I was thinking more about protecting the OS from errant user code. When user
code is run-time downloadable there is a danger that it won't be as well
tested as the kernel.

I haven't really given much thought to the practical difficulties of doing
this. You mention the overhead when making system calls. Is this because the
MMU mappings need to be replaced with the system mappings when control
passes to the OS and back to the user mappings when it switches back to user
code?

Chris.

Re: [ECOS] Re: Memory protection

[Kenneth Porter]

On Fri, 27 Nov 1998 15:04:06 GMT, Bart Veer wrote:

>4) limited protection support, primarily for debugging purposes, for
>   example the ability to invalidate certain parts of the address
>   space like location 0.

I'd add the ability to write-protect code in RAM once it's read in,
both for debugging and to protect it from wild pointers in the field.
Same thing for memory-mapped non-volatile parameter memories (ie.
EEPROM).

Read-protecting code (ie. limiting it to execute-only access) would be
useful in chasing wild read pointers. (BTW, can GCC store vtables in
non-code read-only memory, so that it can have different access rights
than code or data pages?

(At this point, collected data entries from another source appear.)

Relaxed structures: Pnna BiTaO4(010) on P21/m HfS3(001)

2 cells of BiTaO4(010) on 3 of HfS3(001), with [001] along [100]; the film is strained by +2.7% and −4.4% in the plane and +0.1% along its normal. The learned potential PET-MAD placed the film on the substrate, for up to three pairs of terminations. DFT then relaxed up to 6 Å on each side of the interface, with the rest of the substrate held and the rest of the film rigid, and the same atoms of each slab alone.

The interface (16 Bi, 18 Hf, 64 O, 54 S and 16 Ta atoms), relaxed in r2SCAN+rVV10:
168
Lattice="0 5.0957 0 -10.7726 0 0 0 0 64" pbc="T T F"
S -9.88 1.917 7.549
S -6.289 1.917 7.549
S -2.698 1.917 7.549
S -9.873 4.937 7.54
S -6.282 4.937 7.54
S -2.692 4.937 7.54
Hf -8.081 0.877 9.098
Hf -4.49 0.877 9.098
Hf -0.899 0.877 9.098
S -8.081 3.425 9.999
S -4.49 3.425 9.999
S -0.899 3.425 9.999
S -9.876 0.874 10.947
S -6.285 0.874 10.947
S -2.694 0.874 10.947
Hf -9.875 3.424 11.844
Hf -6.284 3.424 11.844
Hf -2.693 3.424 11.844
S -8.079 2.38 13.389
S -4.489 2.38 13.389
S -0.898 2.38 13.389
S -8.079 4.452 13.405
S -4.489 4.452 13.405
S -0.898 4.452 13.405
S -9.875 1.025 16.447
S -6.284 1.025 16.447
S -2.693 1.025 16.447
S -9.875 3.098 16.462
S -6.284 3.098 16.462
S -2.693 3.098 16.462
Hf -8.079 2.054 18.008
Hf -4.489 2.054 18.008
Hf -0.898 2.054 18.008
S -8.079 4.603 18.909
S -4.489 4.603 18.909
S -0.898 4.603 18.909
S -9.875 2.053 19.861
S -6.284 2.053 19.861
S -2.693 2.053 19.861
Hf -9.875 4.602 20.763
Hf -6.284 4.602 20.763
Hf -2.693 4.602 20.763
S -8.079 0.535 22.323
S -4.489 0.535 22.323
S -0.898 0.535 22.323
S -8.079 3.558 22.308
S -4.489 3.558 22.308
S -0.898 3.558 22.308
S -9.875 2.203 25.366
S -6.284 2.203 25.366
S -2.693 2.203 25.366
S -9.875 4.276 25.381
S -6.284 4.276 25.381
S -2.693 4.276 25.381
Hf -8.079 3.232 26.926
Hf -4.489 3.232 26.926
Hf -0.898 3.232 26.926
S -8.079 0.683 27.833
S -4.502 0.686 27.828
S -0.887 0.687 27.825
S -9.872 3.234 28.785
S -6.288 3.232 28.787
S -2.694 3.236 28.774
Hf -9.864 0.686 29.694
Hf -6.298 0.681 29.698
Hf -2.694 0.69 29.657
S -8.078 1.743 31.245
S -4.484 1.732 31.215
S -0.909 1.732 31.212
S -4.469 4.754 31.235
S -0.916 4.754 31.223
S -8.084 4.761 31.298
Bi -10.726 3.009 34.181
Bi -5.407 2.999 34.18
O -8.816 2.177 34.612
O -3.474 2.198 34.59
O -6.024 1.068 34.682
O -0.609 1.089 34.68
O -6.859 3.743 35.796
O -1.474 3.752 35.757
O -9.754 4.2 35.83
O -4.374 4.21 35.812
Ta -5.763 0.343 36.448
Ta -0.385 0.344 36.442
Ta -8.394 2.748 36.381
Ta -3.013 2.763 36.352
O -2.037 1.232 37.04
O -7.418 1.223 37.066
O -10.037 1.716 37.072
O -4.651 1.727 37.061
O -8.567 3.611 38.191
O -3.182 3.619 38.172
O -5.872 4.566 38.267
O -0.493 4.562 38.258
Bi -7.74 0.117 39.377
Bi -2.354 0.117 39.377
Bi -10.456 2.918 39.385
Bi -5.069 2.918 39.385
O -6.911 3.619 40.532
O -1.525 3.619 40.532
O -9.581 4.483 40.552
O -4.194 4.483 40.552
O -5.698 1.541 41.637
O -0.312 1.541 41.637
O -8.392 1.486 41.667
O -3.006 1.486 41.667
Ta -9.876 0.26 42.314
Ta -4.489 0.26 42.314
Ta -7.183 2.809 42.33
Ta -1.797 2.809 42.33
O -5.703 4.037 42.981
O -0.317 4.037 42.981
O -8.395 4.085 43.01
O -3.009 4.085 43.01
O -9.604 1.072 44.114
O -4.218 1.072 44.114
O -6.888 1.937 44.094
O -1.502 1.937 44.094
Bi -7.763 0.369 45.26
Bi -2.377 0.369 45.26
Bi -10.436 2.668 45.266
Bi -5.05 2.668 45.266
O -5.922 1.099 46.431
O -0.536 1.099 46.431
O -8.589 1.97 46.412
O -3.203 1.97 46.412
O -9.805 4.046 47.519
O -4.419 4.046 47.519
O -7.114 4.099 47.551
O -1.728 4.099 47.551
Ta -5.631 0.227 48.194
Ta -0.244 0.227 48.194
Ta -8.324 2.773 48.214
Ta -2.937 2.773 48.214
O -7.115 1.496 48.892
O -1.728 1.496 48.892
O -9.811 1.555 48.856
O -4.425 1.555 48.856
O -8.613 3.644 49.979
O -3.226 3.644 49.979
O -5.897 4.518 49.997
O -0.51 4.518 49.997
Bi -7.74 0.117 51.143
Bi -2.354 0.117 51.143
Bi -10.456 2.918 51.15
Bi -5.069 2.918 51.15
O -6.991 3.519 52.198
O -1.605 3.519 52.198
O -9.634 4.545 52.284
O -4.247 4.545 52.284
O -6.191 1.246 53.361
O -0.805 1.246 53.361
O -8.892 1.778 53.404
O -3.506 1.778 53.404
Ta -7.36 2.717 54.016
Ta -1.974 2.717 54.016
Ta -10.139 0.209 54.051
Ta -4.753 0.209 54.051
O -5.709 3.779 54.517
O -0.323 3.779 54.517
O -8.284 4.388 54.611
O -2.898 4.388 54.611
O -7.369 1.998 55.811
O -1.983 1.998 55.811
O -9.948 0.764 55.919
O -4.562 0.764 55.919
Bi -8.055 0.206 56.503
Bi -2.669 0.206 56.503

The strained slab of Pnna BiTaO4(010) alone (16 Bi, 64 O and 16 Ta atoms), relaxed in r2SCAN+rVV10:
96
Lattice="0 5.0957 0 -10.7726 0 0 0 0 35.84" pbc="T T F"
Bi -10.183 2.828 6.702
Bi -4.797 2.828 6.702
O -5.46 1.008 7.349
O -0.074 1.008 7.349
O -8.273 2.271 7.252
O -2.887 2.271 7.252
O -9.935 3.735 8.584
O -4.549 3.735 8.584
O -7.109 4.341 8.642
O -1.722 4.341 8.642
Ta -8.084 2.831 9.122
Ta -2.698 2.831 9.122
Ta -5.477 0.33 9.171
Ta -0.091 0.33 9.171
O -9.312 1.247 9.758
O -3.925 1.247 9.758
O -6.631 1.792 9.807
O -1.245 1.792 9.807
O -8.579 3.586 10.894
O -3.193 3.586 10.894
O -5.837 4.615 10.98
O -0.45 4.615 10.98
Bi -7.754 0.119 12.034
Bi -2.368 0.119 12.034
Bi -10.47 2.919 12.041
Bi -5.083 2.919 12.041
O -6.925 3.62 13.189
O -1.539 3.62 13.189
O -9.594 4.485 13.209
O -4.208 4.485 13.209
O -8.406 1.487 14.323
O -5.712 1.542 14.294
O -3.02 1.487 14.323
O -0.326 1.542 14.294
Ta -9.89 0.262 14.971
Ta -4.503 0.262 14.971
Ta -7.197 2.81 14.987
Ta -1.811 2.81 14.987
O -5.717 4.039 15.637
O -0.331 4.039 15.637
O -8.409 4.086 15.666
O -3.023 4.086 15.666
O -9.618 1.073 16.77
O -4.232 1.073 16.77
O -6.902 1.938 16.75
O -1.516 1.938 16.75
Bi -7.777 0.37 17.916
Bi -2.39 0.37 17.916
Bi -10.45 2.669 17.922
Bi -5.064 2.669 17.922
O -5.936 1.1 19.088
O -0.55 1.1 19.088
O -8.603 1.971 19.069
O -3.217 1.971 19.069
O -9.819 4.047 20.176
O -4.433 4.047 20.176
O -7.128 4.101 20.207
O -1.742 4.101 20.207
Ta -5.645 0.228 20.85
Ta -0.258 0.228 20.85
Ta -8.338 2.774 20.87
Ta -2.951 2.774 20.87
O -7.129 1.498 21.548
O -1.742 1.498 21.548
O -9.825 1.556 21.513
O -4.439 1.556 21.513
O -8.626 3.646 22.636
O -3.24 3.646 22.636
O -5.911 4.519 22.654
O -0.524 4.519 22.654
Bi -7.754 0.119 23.799
Bi -2.368 0.119 23.799
Bi -10.47 2.919 23.807
Bi -5.083 2.919 23.807
O -7.005 3.52 24.855
O -1.619 3.52 24.855
O -9.648 4.547 24.94
O -4.261 4.547 24.94
O -6.205 1.248 26.018
O -0.818 1.248 26.018
O -8.906 1.779 26.061
O -3.52 1.779 26.061
Ta -10.153 0.21 26.708
Ta -4.766 0.21 26.708
Ta -7.374 2.718 26.672
Ta -1.987 2.718 26.672
O -5.723 3.78 27.174
O -0.337 3.78 27.174
O -8.298 4.39 27.267
O -2.912 4.39 27.267
O -7.383 2 28.467
O -1.997 2 28.467
O -9.962 0.765 28.576
O -4.575 0.765 28.576
Bi -8.069 0.207 29.16
Bi -2.683 0.207 29.16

Such memory would hold read-only data objects
like strings and function pointers.)

I don't see a strong need for the MMU for multiple processes, myself.
Instead, it would serve the same purpose as a watchdog timer: to
protect a system from runtime problems.


Kenneth Porter
Kensington Laboratories, Inc.
mailto:kenneth_porter@kensingtonlabs.com
http://www.kensingtonlabs.com